Maintenance of leased assets is normally the responsibility of the landlord. If maintenance is inadequate to ensure appropriate asset condition, the space users can be relocated.
There should be a relationship between asset investment, asset FCI and Asset API. The Service’s strategic plan goals are designed to ensure that high API assets have FCI measured to ensure that our most important assets are maintained in good condition.
10.2 Allocation of resources to repair, rehabilitate or replace high priority assets.
10.2.1 Construction Appropriation
Construction dollars are allocated based on a combination of FCI, DOI Rank, condition scores for dam, bridge and seismic safety projects, as well as political pressures and programmatic need.
10.2.2 Resource Management Appropriation
Annual Maintenance NWRS Annual maintenance funds are distributed to the regions based on their % of asset replacement value (CRV) and Hatchery maintenance funds are distributed based on each regions % of Hatchery operations.

----------------------------------------

What needs to be done →
List every factor that, according to the text on asset maintenance and funding, the allocation of construction dollars is based on.

The data →
----------------------------------------

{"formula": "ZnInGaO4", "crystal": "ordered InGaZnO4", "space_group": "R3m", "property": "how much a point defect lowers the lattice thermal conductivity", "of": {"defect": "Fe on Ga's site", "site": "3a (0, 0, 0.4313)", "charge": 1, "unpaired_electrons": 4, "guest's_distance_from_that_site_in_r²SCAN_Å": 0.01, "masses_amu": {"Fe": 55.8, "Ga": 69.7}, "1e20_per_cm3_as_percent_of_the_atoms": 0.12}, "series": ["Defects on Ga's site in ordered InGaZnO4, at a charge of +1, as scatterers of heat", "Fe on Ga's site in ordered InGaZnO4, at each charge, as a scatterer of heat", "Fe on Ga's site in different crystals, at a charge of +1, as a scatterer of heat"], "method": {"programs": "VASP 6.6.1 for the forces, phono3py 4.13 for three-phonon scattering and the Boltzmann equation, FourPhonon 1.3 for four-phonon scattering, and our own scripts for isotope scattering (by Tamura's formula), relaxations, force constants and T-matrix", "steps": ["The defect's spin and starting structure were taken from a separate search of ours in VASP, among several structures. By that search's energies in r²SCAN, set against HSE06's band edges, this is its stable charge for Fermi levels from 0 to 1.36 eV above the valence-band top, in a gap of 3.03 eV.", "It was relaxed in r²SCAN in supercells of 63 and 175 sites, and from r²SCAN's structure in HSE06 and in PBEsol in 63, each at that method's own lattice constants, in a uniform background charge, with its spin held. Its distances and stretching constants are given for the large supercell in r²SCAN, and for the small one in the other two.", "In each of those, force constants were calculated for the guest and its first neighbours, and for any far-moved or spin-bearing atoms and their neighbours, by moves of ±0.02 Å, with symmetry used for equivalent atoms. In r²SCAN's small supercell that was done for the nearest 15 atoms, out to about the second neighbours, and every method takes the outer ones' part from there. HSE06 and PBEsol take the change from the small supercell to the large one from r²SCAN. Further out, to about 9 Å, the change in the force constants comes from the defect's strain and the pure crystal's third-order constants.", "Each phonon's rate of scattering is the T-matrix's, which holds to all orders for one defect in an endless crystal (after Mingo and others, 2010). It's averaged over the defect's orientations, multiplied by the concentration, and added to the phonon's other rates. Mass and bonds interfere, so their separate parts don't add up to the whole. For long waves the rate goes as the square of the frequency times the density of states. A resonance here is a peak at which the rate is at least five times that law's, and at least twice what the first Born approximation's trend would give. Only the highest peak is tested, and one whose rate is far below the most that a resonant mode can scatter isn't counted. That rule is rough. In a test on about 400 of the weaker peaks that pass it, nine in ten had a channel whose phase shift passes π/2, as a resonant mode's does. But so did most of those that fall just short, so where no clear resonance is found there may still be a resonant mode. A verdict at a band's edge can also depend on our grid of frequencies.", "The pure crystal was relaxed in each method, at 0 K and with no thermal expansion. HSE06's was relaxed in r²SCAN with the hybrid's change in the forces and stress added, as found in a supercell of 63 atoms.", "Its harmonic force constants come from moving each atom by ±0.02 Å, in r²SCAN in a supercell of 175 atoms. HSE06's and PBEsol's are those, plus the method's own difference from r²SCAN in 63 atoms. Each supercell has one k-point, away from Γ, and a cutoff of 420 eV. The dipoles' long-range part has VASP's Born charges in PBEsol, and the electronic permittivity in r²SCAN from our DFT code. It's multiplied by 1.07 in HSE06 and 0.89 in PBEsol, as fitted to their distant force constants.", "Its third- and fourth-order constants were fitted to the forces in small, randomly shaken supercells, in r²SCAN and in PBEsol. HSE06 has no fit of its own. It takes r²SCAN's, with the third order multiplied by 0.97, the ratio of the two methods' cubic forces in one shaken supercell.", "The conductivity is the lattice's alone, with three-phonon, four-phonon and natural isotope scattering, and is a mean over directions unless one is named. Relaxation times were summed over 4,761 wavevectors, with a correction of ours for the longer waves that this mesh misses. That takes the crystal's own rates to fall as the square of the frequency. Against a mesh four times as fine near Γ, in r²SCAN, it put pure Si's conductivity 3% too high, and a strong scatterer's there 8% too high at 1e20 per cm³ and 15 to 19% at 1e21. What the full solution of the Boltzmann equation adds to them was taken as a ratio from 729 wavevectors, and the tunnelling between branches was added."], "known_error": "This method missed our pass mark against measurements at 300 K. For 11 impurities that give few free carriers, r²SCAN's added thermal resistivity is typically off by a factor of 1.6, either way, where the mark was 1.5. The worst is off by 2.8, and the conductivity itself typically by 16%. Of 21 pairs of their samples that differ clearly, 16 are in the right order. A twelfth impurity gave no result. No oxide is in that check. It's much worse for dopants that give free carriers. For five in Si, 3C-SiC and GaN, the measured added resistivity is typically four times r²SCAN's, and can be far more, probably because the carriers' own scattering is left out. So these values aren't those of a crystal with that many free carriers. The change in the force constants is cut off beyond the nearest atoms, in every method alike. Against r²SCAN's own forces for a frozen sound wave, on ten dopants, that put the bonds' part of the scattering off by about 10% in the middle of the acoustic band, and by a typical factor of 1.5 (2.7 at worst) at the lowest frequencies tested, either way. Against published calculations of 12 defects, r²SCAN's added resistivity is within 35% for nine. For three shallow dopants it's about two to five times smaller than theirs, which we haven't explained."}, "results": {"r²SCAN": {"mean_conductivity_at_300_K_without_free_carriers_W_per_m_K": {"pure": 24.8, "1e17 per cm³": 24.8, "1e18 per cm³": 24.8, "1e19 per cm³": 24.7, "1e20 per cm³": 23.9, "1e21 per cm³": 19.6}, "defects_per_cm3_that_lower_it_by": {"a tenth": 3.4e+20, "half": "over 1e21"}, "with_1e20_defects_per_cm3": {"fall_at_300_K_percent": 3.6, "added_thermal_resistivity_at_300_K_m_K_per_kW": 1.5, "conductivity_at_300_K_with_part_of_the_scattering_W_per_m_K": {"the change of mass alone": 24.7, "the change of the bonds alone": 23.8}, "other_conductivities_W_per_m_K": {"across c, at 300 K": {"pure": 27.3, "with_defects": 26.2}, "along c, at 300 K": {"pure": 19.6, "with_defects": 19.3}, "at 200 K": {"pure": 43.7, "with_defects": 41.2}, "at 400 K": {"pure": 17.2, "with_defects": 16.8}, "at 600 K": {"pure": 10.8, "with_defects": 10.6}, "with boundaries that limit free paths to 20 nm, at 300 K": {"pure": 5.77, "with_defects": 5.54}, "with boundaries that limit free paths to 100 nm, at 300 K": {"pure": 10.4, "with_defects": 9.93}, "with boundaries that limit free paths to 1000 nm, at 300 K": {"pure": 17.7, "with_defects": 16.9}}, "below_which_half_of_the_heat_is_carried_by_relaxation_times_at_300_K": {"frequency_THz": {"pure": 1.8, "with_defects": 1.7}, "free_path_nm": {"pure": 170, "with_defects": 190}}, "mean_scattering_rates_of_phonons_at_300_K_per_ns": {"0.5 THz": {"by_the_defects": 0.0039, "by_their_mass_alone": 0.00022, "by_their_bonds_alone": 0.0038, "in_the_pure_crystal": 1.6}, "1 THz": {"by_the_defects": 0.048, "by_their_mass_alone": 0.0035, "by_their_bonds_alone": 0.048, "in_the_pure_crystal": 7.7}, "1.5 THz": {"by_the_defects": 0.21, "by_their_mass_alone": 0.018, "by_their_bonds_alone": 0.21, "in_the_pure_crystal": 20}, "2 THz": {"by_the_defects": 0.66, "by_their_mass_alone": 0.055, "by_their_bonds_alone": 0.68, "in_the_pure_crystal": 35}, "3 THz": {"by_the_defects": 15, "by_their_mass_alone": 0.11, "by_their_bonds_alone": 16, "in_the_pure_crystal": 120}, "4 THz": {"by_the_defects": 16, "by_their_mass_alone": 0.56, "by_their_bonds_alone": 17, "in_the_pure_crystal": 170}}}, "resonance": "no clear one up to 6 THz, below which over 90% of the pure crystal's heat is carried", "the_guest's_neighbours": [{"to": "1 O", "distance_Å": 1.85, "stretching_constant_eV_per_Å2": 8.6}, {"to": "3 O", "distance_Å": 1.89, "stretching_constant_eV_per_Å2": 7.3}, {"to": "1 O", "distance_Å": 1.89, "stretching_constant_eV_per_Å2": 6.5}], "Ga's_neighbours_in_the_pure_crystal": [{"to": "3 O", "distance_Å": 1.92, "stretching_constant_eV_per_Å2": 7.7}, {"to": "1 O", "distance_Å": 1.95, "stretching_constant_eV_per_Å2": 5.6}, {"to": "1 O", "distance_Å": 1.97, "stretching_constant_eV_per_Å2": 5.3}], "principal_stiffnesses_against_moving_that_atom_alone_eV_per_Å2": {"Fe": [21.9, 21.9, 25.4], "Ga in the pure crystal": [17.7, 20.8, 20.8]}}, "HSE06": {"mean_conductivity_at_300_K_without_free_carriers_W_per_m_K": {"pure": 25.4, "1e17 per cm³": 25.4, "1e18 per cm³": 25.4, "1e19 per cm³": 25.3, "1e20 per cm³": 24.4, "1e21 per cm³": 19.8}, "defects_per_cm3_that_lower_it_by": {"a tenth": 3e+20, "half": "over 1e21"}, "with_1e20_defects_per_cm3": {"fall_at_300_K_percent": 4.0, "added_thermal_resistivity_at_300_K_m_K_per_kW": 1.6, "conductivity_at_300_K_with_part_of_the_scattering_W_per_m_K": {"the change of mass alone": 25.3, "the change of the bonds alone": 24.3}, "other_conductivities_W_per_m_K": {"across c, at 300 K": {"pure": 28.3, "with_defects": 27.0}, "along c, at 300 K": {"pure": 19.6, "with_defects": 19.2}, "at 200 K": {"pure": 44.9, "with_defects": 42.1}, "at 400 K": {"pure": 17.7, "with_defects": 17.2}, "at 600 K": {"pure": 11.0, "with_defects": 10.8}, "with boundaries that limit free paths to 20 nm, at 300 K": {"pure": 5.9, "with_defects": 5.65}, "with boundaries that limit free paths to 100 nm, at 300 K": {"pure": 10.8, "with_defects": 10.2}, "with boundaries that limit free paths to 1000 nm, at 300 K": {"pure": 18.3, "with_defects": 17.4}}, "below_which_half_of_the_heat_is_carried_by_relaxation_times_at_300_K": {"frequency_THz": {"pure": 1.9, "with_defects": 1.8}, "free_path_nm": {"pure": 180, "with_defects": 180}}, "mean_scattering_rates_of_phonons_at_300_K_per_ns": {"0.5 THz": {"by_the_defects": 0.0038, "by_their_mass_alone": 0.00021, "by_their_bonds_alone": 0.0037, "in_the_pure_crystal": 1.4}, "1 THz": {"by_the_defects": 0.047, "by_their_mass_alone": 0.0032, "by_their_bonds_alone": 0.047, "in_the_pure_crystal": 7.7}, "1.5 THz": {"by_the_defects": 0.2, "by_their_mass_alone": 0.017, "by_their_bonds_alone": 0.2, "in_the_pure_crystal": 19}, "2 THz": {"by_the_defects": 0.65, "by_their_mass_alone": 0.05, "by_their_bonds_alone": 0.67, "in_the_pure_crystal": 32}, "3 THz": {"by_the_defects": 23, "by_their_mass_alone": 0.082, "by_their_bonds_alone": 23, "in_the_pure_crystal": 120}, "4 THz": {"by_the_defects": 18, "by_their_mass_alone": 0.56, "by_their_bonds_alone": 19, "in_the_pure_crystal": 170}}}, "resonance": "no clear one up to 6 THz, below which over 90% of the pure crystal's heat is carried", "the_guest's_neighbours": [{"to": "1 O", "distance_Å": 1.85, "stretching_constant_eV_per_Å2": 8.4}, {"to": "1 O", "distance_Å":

----------------------------------------

Solution to the exercise →
- FCI
- DOI Rank
- Condition scores for dam, bridge and seismic safety projects
- Political pressures
- Programmatic need